Cook expressed his disappointment in Taylor’s stance and responded by saying he would be removing him from the association’s email list. “The purpose of the Border Mayors Association is to speak with one voice in Washington, D.C. and Mexico City about issues that impact our communities, not to speak in one language,” said Cook in his response to Taylor’s email. “My humble apologies if I ruffled your feathers.”
In a phone interview with Taylor, he defended his position, stating that his comments were taken out of context by the media. “We (Cook and Taylor) actually exchanged several emails, and my issues were much broader than what was portrayed by the media,” said Taylor. “My issue with this goes much deeper than an invitation.”

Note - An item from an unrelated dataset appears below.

{"formula": "monoclinic RbGeCl3", "sg": "No. 11", "xc": "r²SCAN+rVV10", "Rb 4p orbital occupancy per atom": 6.0, "barycentre of the filled part of the Rb 4p band referenced to the valence band edge Ev [eV]": -9.16, "Ge 4s orbital occupancy per atom": 1.8, "barycentre of the filled part of the Ge 4s band referenced to the valence band edge Ev [eV]": -5.29, "Ge 4p orbital occupancy per atom": 1.8, "Cl 3p orbital occupancy per atom": 5.5}
{"formula": "La4N2BrCl", "sg": "P-6m2", "xc": "DFT-r2SCAN", "Br 4p orbital occupancy per atom": 5.3, "band center ε_4p − EF of occupied Br states [eV]": -6.22, "Cl 3p orbital occupancy per atom": 5.3, "band center ε_3p − EF of occupied Cl states [eV]": -6.98}
{"formula": "monoclinic La3Pd2Cu", "sg": "No. 11", "xc": "DFT-r2SCAN", "La 5d orbital occupancy per atom": 2.2, "band center ε_5d − EF of occupied La states [eV]": -1.92, "La 4f orbital occupancy per atom": 0.1, "band center ε_4f − EF of occupied La states [eV]": -2.05, "Pd 4d orbital occupancy per atom": 9.2, "band center ε_4d − EF of occupied Pd states [eV]": -3.39}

Benson Mayor Toney King also received the emailed invitation and said that because it was sent to both English and Spanish speaking mayors on both sides of the border, it makes perfect sense for it to be written in both languages. “This meeting is a binational event, so the fact the invitation was sent in English and Spanish is something you would expect,” said King. “When we live this close to the border, we all need to work together to get along. People are just getting too offended by every little thing, and that needs to stop.”

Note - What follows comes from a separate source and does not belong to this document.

{"formula": "Mg3S2Se4Zn3", "sg": "Cm", "case": "+1% uniaxial strain along [010]", "xc": "DFT-HSE06", "average volume per atom [Å³/atom]": 24}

King will not be attending the meeting because it falls at the same time as a week-long League of Cities and Towns event he attends in Phoenix every year. “I wish I could attend, because I feel these kinds of meetings between both countries are very important. I would be attending if I could,” he said. “I do not share Mr. Taylor’s concerns and I don’t believe others in this region do either,” King added.
Taylor said once his comments appeared in headlines and on news stations across the country, he started getting barraged with phone calls and emails from those who oppose his position, as well as those who support it.
“While some of the people are extremely upset about my refusal to attend the meeting, a much larger percentage of responses support my decision,” said Taylor, who feels the Mexican government is not doing enough to stop “drugs, crime and terrorists from spilling across the border into our country.”
While Taylor says he has nothing against working with Mexico on a local level, on local issues, he does object to a “global economy” reference made by Cook in the following email. “I am sorry that you don’t understand the importance of a binational association that addresses the opportunities and challenges facing both the U.S. and Mexico in a global economy.”
In response to Cook’s email, Taylor said his greatest objection is that the organization is “giving away U.S. sovereignty and making America subservient to Mexico.” Taylor said he does not want to see the U.S. taking a back seat to Mexico when it comes to border policies, trade agreements or other issues that he fears could negatively impact this country.
“The media is completely slanting what I said to John Cook in my emails,” said Taylor. “They have zeroed in on the Mexican language side of my argument and completely ignored the crux of the problem, which is giving away America’s sovereignty. They’ve taken what I said out of context, put their own slant on it and blown this Mexican language thing way out of proportion. This is a much bigger issue.”